**Page extract:**
□ □ □ □

Many of Al-Mu'almeen's population of approximately 6,000 collect cans and other metal odds and ends as their main source of income.

Residents collect cans, plastic and wire in the area and then sell their finds to junk shops, which don't buy electrical or phone cables – only iron, plastic and other miscellanea. These shops then use a pressurizing instrument to compact the items and resell them to factories in Yemen or overseas for recycling.

According to Fadhl Muqbal Mansour, general director of foreign trade at the Ministry of Industry and Trade, there are no specific statistics regarding the number of people supporting themselves by collecting cans. However, according to some authorities, as many as 90,000 in Yemen are working as can collectors.

Both age 75, Hussein Mohammed Nasser and his wife Saood Ali Gaseem, along with seven other family members – including his divorced daughter and her baby – all live together in one room. His daily income of YR 80 comes only from collecting cans.

Junk shop owner Ahmed Abdullah Mohammed, 45, says selling metal sundries is a good way to earn an income. He has more than 70 clients every day – old, young, men and women – coming to him to sell recyclable trash.

“This simple career covers the expenses of five families: those of my brother and sister, both of whom died, both of my married sons' families, as well as my own family,” Mohammed explains, noting that his store pays YR 30 for a kilo of water bottles and YR 1,000 for a kilo of copper wire.

Neighborhood children say they spend more than four hours each day searching for cans discarded nearby.

Jalal Najee Al-Salmi, 11, who earns YR 40 per day, says he works to cover his school expenses, as well as to buy staples like flour, oil, tea and sugar for his family.

Waleed Mohammed Hizam, 13, spends his YR 30 per day earned from selling recyclable trash to buy sweets.

Yousef Abdulrahman, 7, gives his YR 60 per day to his mother to cover daily expenses.

Ali Suleiman Hassan, 10, earns approximately YR 500 to YR 600 per day from collecting various odds and ends.

□ □ □ □

**Tasks to carry out:**
• A. List every child named in the text about can collectors in Al-Mu'almeen, giving each one's age.
• B. According to the text about can collectors in Al-Mu'almeen, how much does Ahmed Abdullah Mohammed's store pay for a kilo of copper wire?

**Data excerpt:**
□ □ □ □

51.43], [-5.71, 5.73, 49.43], [3.13, 6.44, 49.43], [-4.61, 11.83, 47.43], [-6.77, 6.45, 47.43], [-5.71, 5.72, 45.43], [3.13, 6.45, 45.44], [-4.61, 11.83, 43.43], [-6.77, 6.45, 43.43], [-1.31, 2.67, 41.43], [3.13, 6.45, 41.43], [-4.61, 11.83, 39.43], [-6.77, 6.45, 39.43], [-5.71, 5.72, 37.42], [3.13, 6.45, 37.42], [-4.61, 11.83, 35.42], [-6.77, 6.45, 35.42], [-5.72, 5.73, 33.43], [3.11, 6.46, 33.45], [4.16, 5.81, 31.44], [-6.76, 6.42, 31.41], [-5.87, 5.69, 29.38], [2.97, 6.53, 29.55], [3.44, 6.28, 52.63], [-3.81, 8.94, 52.59]], "relaxed_positions_A": [[-2.2, 10.57, 7.85], [-5.16, 6.07, 8.07], [-8.05, 6.07, 8.05], [-4.4, 8.11, 8.1], [-4.4, 10.98, 9.78], [-2.2, 6.93, 9.7], [-1.44, 9.17, 9.62], [-2.96, 9.17, 9.62], [-4.4, 8.24, 11.28], [-0.77, 6.11, 11.5], [-3.63, 6.12, 11.5], [-2.2, 10.28, 11.64], [-2.2, 7.22, 13.07], [-0.77, 9.16, 13.24], [-3.63, 9.16, 13.24], [-4.4, 11.29, 13.41], [-4.4, 7.94, 15.0], [-2.2, 9.98, 15.0], [-5.84, 6.11, 15.0], [-7.36, 6.11, 15.0], [-4.4, 11.29, 16.59], [-0.77, 9.16, 16.76], [-3.63, 9.16, 16.76], [-2.2, 7.22, 16.94], [-2.2, 10.28, 18.35], [-5.17, 6.11, 18.53], [-8.03, 6.11, 18.53], [-4.4, 8.24, 18.7], [-4.4, 10.99, 20.29], [-2.2, 6.92, 20.29], [-1.44, 9.16, 20.29], [-2.96, 9.16, 20.29], [-4.4, 8.24, 21.88], [-0.77, 6.11, 22.05], [-3.63, 6.11, 22.05], [-2.2, 10.28, 22.22], [-2.27, 7.21, 23.58], [-0.79, 9.19, 23.76], [-3.6, 9.18, 23.86], [-4.36, 11.34, 24.09], [-4.27, 7.87, 25.58], [-2.19, 10.13, 25.88], [-1.44, 5.96, 25.43], [-2.94, 6.01, 25.55], [-4.28, 11.42, 27.6], [-0.19, 8.77, 28.4], [-3.48, 9.17, 27.7], [-1.83, 7.13, 27.45], [2.2, 4.46, 7.85], [3.64, 6.07, 8.07], [0.75, 6.07, 8.05], [-0.0, 2.0, 8.1], [-0.0, 4.88, 9.78], [-6.6, 6.93, 9.7], [-5.84, 9.17, 9.62], [1.44, 3.06, 9.62], [-0.0, 2.13, 11.28], [-5.17, 6.11, 11.5], [-8.03, 6.12, 11.5], [2.2, 4.17, 11.64], [-6.6, 7.22, 13.07], [-5.17, 9.16, 13.24], [0.77, 3.05, 13.24], [0.0, 5.19, 13.41], [0.0, 1.83, 15.0], [2.2, 3.87, 15.0], [2.96, 6.11, 15.0], [1.44, 6.11, 15.0], [0.0, 5.19, 16.59], [-5.17, 9.16, 16.76], [0.77, 3.05, 16.76], [-6.6, 7.22, 16.94], [2.2, 4.17, 18.35], [3.63, 6.11, 18.53], [0.77, 6.11, 18.53], [0.0, 2.14, 18.7], [0.0, 4.89, 20.29], [-6.6, 6.92, 20.29], [-5.84, 9.16, 20.29], [1.44, 3.05, 20.29], [0.0, 2.14, 21.88], [-5.17, 6.11, 22.05], [-8.03, 6.11, 22.05], [2.2, 4.17, 22.22], [-6.64, 7.27, 23.7], [-5.14, 9.18, 23.83], [0.78, 3.01, 23.95], [0.05, 5.11, 23.92], [-0.02, 1.92, 25.95], [2.42, 3.95, 25.74], [-5.87, 6.17, 25.54], [-7.39, 6.2, 25.7], [-0.12, 4.76, 26.89], [-4.88, 9.28, 27.2], [1.27, 3.11, 27.67], [-6.24, 7.46, 27.38], [-2.2, 4.46, 7.85], [-0.76, 6.07, 8.07], [-3.65, 6.07, 8.05], [-0.0, 8.11, 8.1], [-4.4, 4.88, 9.78], [2.2, 6.93, 9.7], [-1.44, 3.07, 9.62], [-2.96, 3.06, 9.62], [-0.0, 8.24, 11.28], [3.63, 6.11, 11.5], [0.77, 6.12, 11.5], [-2.2, 4.17, 11.64], [2.2, 7.22, 13.07], [-0.77, 3.05, 13.24], [-3.63, 3.05, 13.24], [-4.4, 5.19, 13.41], [0.0, 7.94, 15.0], [-2.2, 3.87, 15.0], [-1.44, 6.11, 15.0], [-2.96, 6.11, 15.0], [-4.4, 5.19, 16.59], [-0.77, 3.05, 16.76], [-3.63, 3.05, 16.76], [2.2, 7.22, 16.94], [-2.2, 4.17, 18.35], [-0.77, 6.11, 18.53],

□ □ □ □

**Exercise results:**
• A.
Jalal Najee Al-Salmi, 11
Waleed Mohammed Hizam, 13
Yousef Abdulrahman, 7
Ali Suleiman Hassan, 10

• B. YR 1,000